Don Swindell (1953-2023) |
But he sure made stations tick, none more than the upstart WDFN 1130-AM, which was more fraternity than corporate radio station when it launched in 1994. Swindell, the oddest of hires on the surface, was a perfect fit.
"Because WDFN was such a s---hole, the facility, I knew most production directors think they're God's gift to production, and most of them are. They're amazing people," said Art Regner, a longtime player in Metro Detroit's sports-talk radio scene. "For the most part, the production director is the lifeline of any major radio station. With these working conditions, we were not going to get one of those God's gifts to production.
"I'm not going to say I was desperate, but I knew I was gonna probably have to hire someone unconventional. This was not gonna be a conventional production job."
After a test run with a conventional candidate that, by Regner's estimate, lasted two hours, he called up Swindell, a local musician by trade, and offered him the job. Swindell, in his deep, cool and calm voice, said yes, and started a few days before the station launched on a Wednesday in 1994. He stayed for eight years, creating some of the most memorable content for Detroit's first all-sports radio station, as part of a career of 30-plus years in radio.
Swindell died Monday, at the age of 70, The Detroit News reports.

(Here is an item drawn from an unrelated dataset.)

DFT results

According to DFT-r2SCAN, orthorhombic Cu2 Ga9 Y3 in Immm has a formation energy per atom of -0.54 eV per atom.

At WDFN, Swindell, a trained trumpet player who studied jazz at Indiana University, composed most of the musical bits, including the theme song for the "Stoney & Wojo" show, and did voice-over work. Most memorably, Swindell portrayed a drunk version of then-Lions owner William Clay Ford. He did George Burns; he did Keith Richards. He also portrayed basically every character on a takeoff of "Hollywood Squares."
"If you wanted something, you ran it by Don, and he worked quick, he worked fast. He was so multi-dimensional. He could write, he could voice-over, he could put it together, he wrote music, he did everything.